Repeat nothing but the lines below running from the one containing "When LiAlSiO4 (β-eucryptite, hexagonal)" to the one containing "Experiments find that Si (n-type, with". Keep both end lines.

### DATA EXTRACT
-.-.-

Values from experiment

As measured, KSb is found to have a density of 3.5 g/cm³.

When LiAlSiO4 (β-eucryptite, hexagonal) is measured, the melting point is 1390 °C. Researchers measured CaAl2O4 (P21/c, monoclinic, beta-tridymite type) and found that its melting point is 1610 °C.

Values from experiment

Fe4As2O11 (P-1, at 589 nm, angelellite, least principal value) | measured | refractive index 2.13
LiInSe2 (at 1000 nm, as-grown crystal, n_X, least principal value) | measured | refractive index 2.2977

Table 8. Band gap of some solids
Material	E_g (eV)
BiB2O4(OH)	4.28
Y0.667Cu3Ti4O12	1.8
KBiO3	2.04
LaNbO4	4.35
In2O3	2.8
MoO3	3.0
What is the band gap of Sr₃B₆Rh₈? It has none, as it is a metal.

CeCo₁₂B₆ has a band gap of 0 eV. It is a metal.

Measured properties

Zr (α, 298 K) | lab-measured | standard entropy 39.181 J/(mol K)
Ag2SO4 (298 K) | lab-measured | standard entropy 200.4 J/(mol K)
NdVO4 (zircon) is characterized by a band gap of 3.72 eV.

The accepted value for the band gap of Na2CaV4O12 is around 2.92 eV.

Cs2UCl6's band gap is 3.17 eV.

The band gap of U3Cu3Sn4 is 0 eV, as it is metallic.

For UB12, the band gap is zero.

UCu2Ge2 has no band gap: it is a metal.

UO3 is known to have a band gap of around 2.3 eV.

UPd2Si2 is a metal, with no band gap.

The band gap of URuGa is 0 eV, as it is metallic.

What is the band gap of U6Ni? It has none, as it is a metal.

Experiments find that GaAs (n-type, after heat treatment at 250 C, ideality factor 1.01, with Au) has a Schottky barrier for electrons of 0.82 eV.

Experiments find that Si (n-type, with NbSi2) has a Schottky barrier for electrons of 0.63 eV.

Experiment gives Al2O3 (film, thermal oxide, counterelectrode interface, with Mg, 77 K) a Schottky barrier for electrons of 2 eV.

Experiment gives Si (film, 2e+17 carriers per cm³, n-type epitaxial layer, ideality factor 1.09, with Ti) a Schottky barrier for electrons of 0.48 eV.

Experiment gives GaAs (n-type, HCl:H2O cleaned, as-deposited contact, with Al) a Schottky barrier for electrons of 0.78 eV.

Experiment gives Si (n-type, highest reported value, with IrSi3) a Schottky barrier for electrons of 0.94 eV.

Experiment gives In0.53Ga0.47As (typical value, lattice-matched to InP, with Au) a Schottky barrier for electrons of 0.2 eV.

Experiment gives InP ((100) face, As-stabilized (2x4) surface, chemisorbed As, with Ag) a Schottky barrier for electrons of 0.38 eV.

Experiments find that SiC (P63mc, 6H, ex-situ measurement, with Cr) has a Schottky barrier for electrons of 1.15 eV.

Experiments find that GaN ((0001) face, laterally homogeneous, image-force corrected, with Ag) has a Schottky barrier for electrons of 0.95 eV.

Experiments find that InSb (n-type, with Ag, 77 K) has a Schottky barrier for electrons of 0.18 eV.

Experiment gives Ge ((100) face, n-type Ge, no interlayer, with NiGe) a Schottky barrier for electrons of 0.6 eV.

-.-.-

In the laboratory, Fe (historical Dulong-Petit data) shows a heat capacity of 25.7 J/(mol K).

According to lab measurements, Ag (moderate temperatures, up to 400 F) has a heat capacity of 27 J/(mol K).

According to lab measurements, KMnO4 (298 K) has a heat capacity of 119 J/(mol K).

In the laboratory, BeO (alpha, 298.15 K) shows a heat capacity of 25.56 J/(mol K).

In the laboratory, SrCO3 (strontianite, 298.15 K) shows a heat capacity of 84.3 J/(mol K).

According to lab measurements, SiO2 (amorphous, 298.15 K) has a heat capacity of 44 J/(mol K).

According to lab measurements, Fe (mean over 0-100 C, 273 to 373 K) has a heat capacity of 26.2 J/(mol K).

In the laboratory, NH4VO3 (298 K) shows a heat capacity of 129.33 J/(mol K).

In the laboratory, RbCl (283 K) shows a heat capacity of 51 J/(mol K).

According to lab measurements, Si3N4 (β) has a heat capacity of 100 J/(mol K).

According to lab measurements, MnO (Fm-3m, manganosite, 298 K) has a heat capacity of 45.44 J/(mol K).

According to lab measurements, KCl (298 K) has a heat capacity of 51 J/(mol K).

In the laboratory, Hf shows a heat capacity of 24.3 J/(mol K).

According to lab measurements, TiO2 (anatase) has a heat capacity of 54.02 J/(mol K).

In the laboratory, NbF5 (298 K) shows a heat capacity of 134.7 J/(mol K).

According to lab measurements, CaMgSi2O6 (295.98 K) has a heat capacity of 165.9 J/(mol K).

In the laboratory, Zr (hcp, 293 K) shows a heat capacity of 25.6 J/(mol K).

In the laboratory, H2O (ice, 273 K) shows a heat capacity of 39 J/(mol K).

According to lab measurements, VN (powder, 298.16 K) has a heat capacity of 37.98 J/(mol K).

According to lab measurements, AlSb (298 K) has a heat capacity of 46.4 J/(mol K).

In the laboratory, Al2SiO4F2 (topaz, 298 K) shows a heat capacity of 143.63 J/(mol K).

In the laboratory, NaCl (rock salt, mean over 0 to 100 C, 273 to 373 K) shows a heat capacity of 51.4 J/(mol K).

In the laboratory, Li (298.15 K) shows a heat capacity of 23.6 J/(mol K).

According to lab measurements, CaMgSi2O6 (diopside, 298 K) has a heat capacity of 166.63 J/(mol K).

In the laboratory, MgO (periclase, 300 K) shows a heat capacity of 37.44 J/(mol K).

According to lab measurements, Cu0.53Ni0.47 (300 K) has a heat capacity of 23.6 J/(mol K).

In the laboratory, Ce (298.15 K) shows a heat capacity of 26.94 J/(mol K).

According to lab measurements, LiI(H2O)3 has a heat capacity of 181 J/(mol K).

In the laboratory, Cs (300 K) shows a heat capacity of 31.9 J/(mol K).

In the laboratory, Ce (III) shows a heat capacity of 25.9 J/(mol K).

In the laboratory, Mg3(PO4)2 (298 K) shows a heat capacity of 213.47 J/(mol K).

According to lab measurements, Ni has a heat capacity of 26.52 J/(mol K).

-.-.-

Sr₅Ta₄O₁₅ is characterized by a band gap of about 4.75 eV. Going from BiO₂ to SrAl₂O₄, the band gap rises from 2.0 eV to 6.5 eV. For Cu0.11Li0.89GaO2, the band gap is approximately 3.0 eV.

-.-.-

### SOLUTION FOR THIS EXERCISE
When LiAlSiO4 (β-eucryptite, hexagonal) is measured, the melting point is 1390 °C. Researchers measured CaAl2O4 (P21/c, monoclinic, beta-tridymite type) and found that its melting point is 1610 °C.

Values from experiment

Fe4As2O11 (P-1, at 589 nm, angelellite, least principal value) | measured | refractive index 2.13
LiInSe2 (at 1000 nm, as-grown crystal, n_X, least principal value) | measured | refractive index 2.2977

Table 8. Band gap of some solids
Material	E_g (eV)
BiB2O4(OH)	4.28
Y0.667Cu3Ti4O12	1.8
KBiO3	2.04
LaNbO4	4.35
In2O3	2.8
MoO3	3.0
What is the band gap of Sr₃B₆Rh₈? It has none, as it is a metal.

CeCo₁₂B₆ has a band gap of 0 eV. It is a metal.

Measured properties

Zr (α, 298 K) | lab-measured | standard entropy 39.181 J/(mol K)
Ag2SO4 (298 K) | lab-measured | standard entropy 200.4 J/(mol K)
NdVO4 (zircon) is characterized by a band gap of 3.72 eV.

The accepted value for the band gap of Na2CaV4O12 is around 2.92 eV.

Cs2UCl6's band gap is 3.17 eV.

The band gap of U3Cu3Sn4 is 0 eV, as it is metallic.

For UB12, the band gap is zero.

UCu2Ge2 has no band gap: it is a metal.

UO3 is known to have a band gap of around 2.3 eV.

UPd2Si2 is a metal, with no band gap.

The band gap of URuGa is 0 eV, as it is metallic.

What is the band gap of U6Ni? It has none, as it is a metal.

Experiments find that GaAs (n-type, after heat treatment at 250 C, ideality factor 1.01, with Au) has a Schottky barrier for electrons of 0.82 eV.

Experiments find that Si (n-type, with NbSi2) has a Schottky barrier for electrons of 0.63 eV.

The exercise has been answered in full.